Work instruction:
Please copy every line with the string "neutral" from the entries below.

---------------

Relaxed structures: Mg6Sn5Bi

One point defect at a time was put into Mg6Sn5Bi: Mg vacancy (next to 2 Bi, 4 Mg and 6 Sn); Sn vacancy (site 1 of 3); Sn interstitial. The perfect cell has 24 atoms. Its lattice was held, and the atoms relaxed.

Mg6Sn5Bi (C2/m), relaxed in r2SCAN:
{"group": "C2/m", "cell": {"a": 9.671, "b": 14.747, "c": 4.598, "beta": 118.39}, "sites": [["Bi", "2b", 0, 0.5, 0], ["Mg", "4i", 0.2452, 0, 0.245], ["Mg", "8j", 0.2499, 0.3322, 0.2495], ["Sn", "2c", 0, 0, 0.5], ["Sn", "4g", 0, 0.1644, 0], ["Sn", "4h", 0, 0.3252, 0.5]]}

Mg6Sn5Bi (C2/m), relaxed in PBEsol:
{"group": "C2/m", "cell": {"a": 9.63, "b": 14.49, "c": 4.669, "beta": 119.0}, "sites": [["Bi", "2b", 0, 0.5, 0], ["Mg", "4i", 0.2438, 0, 0.2441], ["Mg", "8j", 0.2486, 0.168, 0.7492], ["Sn", "2c", 0, 0, 0.5], ["Sn", "4g", 0, 0.1665, 0], ["Sn", "4h", 0, 0.3286, 0.5]]}

A neutral Mg vacancy (next to 2 Bi, 4 Mg and 6 Sn) in Mg6Sn5Bi (C2/m), 24-atom cell, relaxed in r2SCAN:
23
Lattice="-2.2991 -4.2537 7.3736 2.2991 4.2537 7.3736 -9.1965 0 0" pbc="T T T"
Sn -9.191 -0.028 2.372
Sn -4.607 0.018 2.418
Sn -6.893 -0.028 4.805
Sn -2.304 0.034 4.771
Mg -9.259 -2.121 4.926
Mg -4.603 2.125 4.886
Mg -0.004 2.117 4.885
Mg -4.523 -2.128 4.963
Sn -9.243 -4.231 7.374
Sn -4.536 -4.22 7.374
Mg -6.897 -2.15 7.374
Bi -4.554 0.02 7.374
Bi -0.06 -0.022 7.374
Mg -6.911 2.066 7.374
Mg -2.285 2.223 7.374
Mg -9.259 -2.121 9.821
Mg -4.523 -2.128 9.784
Sn -6.893 -0.028 9.942
Mg -4.603 2.125 9.861
Mg -0.004 2.117 9.862
Sn -2.304 0.034 9.976
Sn -4.607 0.018 12.329
Sn -9.191 -0.028 12.375

A neutral Mg vacancy (next to 2 Bi, 4 Mg and 6 Sn) in Mg6Sn5Bi (C2/m), 24-atom cell, relaxed in PBEsol:
23
Lattice="-2.3346 -4.2109 7.245 2.3346 4.2109 7.245 -9.3383 0 0" pbc="T T T"
Sn -9.333 -0.004 2.345
Sn -4.675 0.019 2.393
Mg -9.388 -2.1 4.812
Mg -4.61 -2.116 4.837
Sn -7.001 -0.024 4.762
Sn -2.339 0.015 4.753
Mg -4.673 2.112 4.812
Mg -0.004 2.107 4.809
Sn -9.411 -4.166 7.245
Sn -4.587 -4.167 7.245
Mg -7.006 -2.144 7.245
Bi -4.603 -0.027 7.245
Bi -0.075 -0.042 7.245
Mg -7.009 2.04 7.245
Mg -2.327 2.217 7.245
Mg -9.388 -2.1 9.678
Mg -4.61 -2.116 9.653
Sn -7.001 -0.024 9.728
Sn -2.339 0.015 9.737
Mg -4.673 2.112 9.678
Mg -0.004 2.107 9.681
Sn -9.333 -0.004 12.145
Sn -4.675 0.019 12.097

A neutral Sn vacancy (site 1 of 3) in Mg6Sn5Bi (C2/m), 24-atom cell, relaxed in r2SCAN:
{"group": "C2/m", "cell": {"a": 9.671, "b": 14.747, "c": 9.196, "beta": 118.39}, "sites": [["Bi", "4i", 0.021, 0.5, 0.2558], ["Mg", "4i", 0.2412, 0, 0.8724], ["Mg", "4i", 0.2472, 0, 0.3722], ["Mg", "8j", 0.2439, 0.3352, 0.8732], ["Mg", "8j", 0.2484, 0.3285, 0.3721], ["Sn", "2a", 0, 0, 0], ["Sn", "4g", 0, 0.3092, 0], ["Sn", "4h", 0, 0.3235, 0.5], ["Sn", "8j", 0.002, 0.1571, 0.2597]]}

A neutral Sn vacancy (site 1 of 3) in Mg6Sn5Bi (C2/m), 24-atom cell, relaxed in PBEsol:
{"group": "C2/m", "cell": {"a": 9.63, "b": 14.49, "c": 9.338, "beta": 119.0}, "sites": [["Bi", "4i", 0.0154, 0.5, 0.7534], ["Mg", "4i", 0.2333, 0, 0.3632], ["Mg", "4i", 0.2377, 0, 0.8729], ["Mg", "8j", 0.2456, 0.1704, 0.1239], ["Mg", "8j", 0.2499, 0.3339, 0.3756], ["Sn", "2c", 0, 0, 0.5], ["Sn", "4g", 0, 0.3306, 0], ["Sn", "4h", 0, 0.3216, 0.5], ["Sn", "8j", 0.0018, 0.1647, 0.7576]]}

A neutral Sn interstitial in Mg6Sn5Bi (C2/m), 24-atom cell, relaxed in r2SCAN:
25
Lattice="-2.2991 -4.2537 7.3736 2.2991 4.2537 7.3736 -9.1965 0 0" pbc="T T T"
Sn -2.34 0.04 0.273
Sn -4.651 -0.074 2.43
Sn -9.144 -0.089 2.562
Mg -5.307 -2.091 4.744
Sn -1.822 0.655 4.846
Mg -8.967 -2.134 4.921
Mg -4.43 1.769 4.854
Sn -7.061 0.192 5.013
Mg 0.137 2.631 5.144
Sn -2.647 -2.041 5.276
Bi -4.653 0.027 7.396
Mg -6.92 -2.177 7.528
Mg -2.286 2.097 7.478
Mg -6.919 2.19 7.516
Sn -4.525 4.19 7.473
Bi -9.142 -0.041 7.573
Mg -2.205 -2.215 7.959
Mg -4.689 2.066 9.682
Mg -4.663 -2.065 9.814
Mg -0.025 2.089 9.816
Mg -9.134 -2.233 9.923
Sn -6.87 -0.079 9.979
Sn -2.354 0.003 9.951
Sn -8.789 -0.529 12.332
Sn -4.746 -0.1 12.482

A neutral Sn interstitial in Mg6Sn5Bi (C2/m), 24-atom cell, relaxed in PBEsol:
25
Lattice="-2.3346 -4.2109 7.245 2.3346 4.2109 7.245 -9.3383 0 0" pbc="T T T"
Sn -4.676 -0.078 2.419
Sn -9.291 -0.057 2.533
Mg -5.453 -2.108 4.79
Sn -1.867 0.615 4.814
Mg -4.503 1.717 4.806
Mg -9.188 -2.144 4.897
Sn -7.186 0.156 4.929
Mg 0.157 2.564 4.973
Sn -2.78 -2.071 5.133
Bi -4.682 0.008 7.307
Sn -4.601 4.141 7.325
Sn -4.688 -4.108 7.411
Mg -7.047 -2.158 7.423
Bi -9.295 -0.022 7.407
Mg -2.314 2.126 7.379
Mg -7.003 2.157 7.393
Mg -2.215 -2.153 7.811
Mg -4.71 -2.053 9.642
Mg -4.756 2.092 9.58
Mg 0.046 2.136 9.58
Mg -9.254 -2.229 9.726
Sn -6.967 -0.066 9.773
Sn -2.368 0.098 9.776
Sn -8.91 -0.556 12.105
Sn -4.851 -0.159 12.195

---------------

Result below:
A neutral Mg vacancy (next to 2 Bi, 4 Mg and 6 Sn) in Mg6Sn5Bi (C2/m), 24-atom cell, relaxed in r2SCAN:
A neutral Mg vacancy (next to 2 Bi, 4 Mg and 6 Sn) in Mg6Sn5Bi (C2/m), 24-atom cell, relaxed in PBEsol:
A neutral Sn vacancy (site 1 of 3) in Mg6Sn5Bi (C2/m), 24-atom cell, relaxed in r2SCAN:
A neutral Sn vacancy (site 1 of 3) in Mg6Sn5Bi (C2/m), 24-atom cell, relaxed in PBEsol:
A neutral Sn interstitial in Mg6Sn5Bi (C2/m), 24-atom cell, relaxed in r2SCAN:
A neutral Sn interstitial in Mg6Sn5Bi (C2/m), 24-atom cell, relaxed in PBEsol:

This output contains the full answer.